L2/19-039

 

Grapheme break property for U+FF9E and U+FF9F

Eric Muller, Amazon

January 10, 2019

 

 

The characters U+FF9E HALFWIDTH KATAKANA VOICED SOUND MARK and U+FF9F HALFWIDTH KATAKANA SEMI-VOICED SOUND MARK have GCB=EX just like their compatibility decompositions, U+3099 COMBINING KATAKANA-HIRAGANA VOICED SOUND MARK and U+309A COMBINING KATAKANA-HIRAGANA SEMI-VOICED SOUND MARK, respectively. However, unlike their compatibility decompositions, they are not combining marks. They have gc=Lm, and in fact are the only two characters with GCB=EX and gc=Lm.

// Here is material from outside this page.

Calculated properties

DFT-LDA run on Co3 Pd1 Si8 (Cmmm) finished: ΔEf = -0.55 eV/atom
DFT (PBE) run on O4 Si1 Ti1 (I4₁md) finished: ΔEf = -2.75 eV/atom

While it is true that those characters usually follow other (half width katakana) characters, and in some sense function as a unit with them, the same can be said of most of the other Lm characters, notably U+30FD KATAKANA ITERATION MARK and U+FF70 HALFWIDTH KATAKANA-HIRAGANA PROLONGED SOUND MARK.

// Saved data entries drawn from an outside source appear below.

First-principles data

[GGA-PBE] Y2Sc2InN5(1 0 0) surface (space group C2/m, no. 12), 4.8-Å-thick slab: surface energy = 2.62 J/m²
[GGA-PBEsol] TiWCr2C2(1 1 0) surface (space group P4mm, no. 99), 4.3-Å-thick slab (remark: doubtful): surface energy = 2.35 J/m²
[GGA-PBEsol] AuAg(11-20) surface (space group R-3m, no. 166), 5.7-Å-thick slab: surface energy = 1.19 J/m²
[MACE-MPA-0 (machine-learned potential)] CrAu4(1 1 0) surface (space group I4/m, no. 87), 13.8-Å-thick slab: surface energy = 0.97 J/m²
[DFT-LDA] Ti2NbN3(10-10) surface (space group P-3m1, no. 164), 5.2-Å-thick slab (remark: doubtful: it includes the strain energy of another functional's geometry): surface energy = 3.22 J/m²
[DFT-LDA] HPbOBr (space group Pnma), (100) surface, 10.9 Å film (remark: doubtful: it includes the strain energy of another functional's geometry): surface energy = 0.42 J/m²
[GGA-PBEsol] Au3AgIn (space group P3m1), (11-20) surface, 4.6 Å film (remark: doubtful: it includes the strain energy of another functional's geometry): surface energy = 0.88 J/m²
[GGA-PBE] CoNiGe2(0 1 0) surface (space group Pmc21, no. 26), 5.9-Å-thick slab: surface energy = 1.80 J/m²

It is not unreasonable to style those characters differently than the character they follow (e.g. in different fonts). In general, mixed styling of grapheme clusters leads to complications.

It is also reasonable to show those characters in isolation. In this case, they would probably form a grapheme cluster with the character that precedes them; but unlike combining marks, there is no established mechanism to give them a “base”

For those reasons, we recommend that the GCB property of those two characters be changed from EX to XX.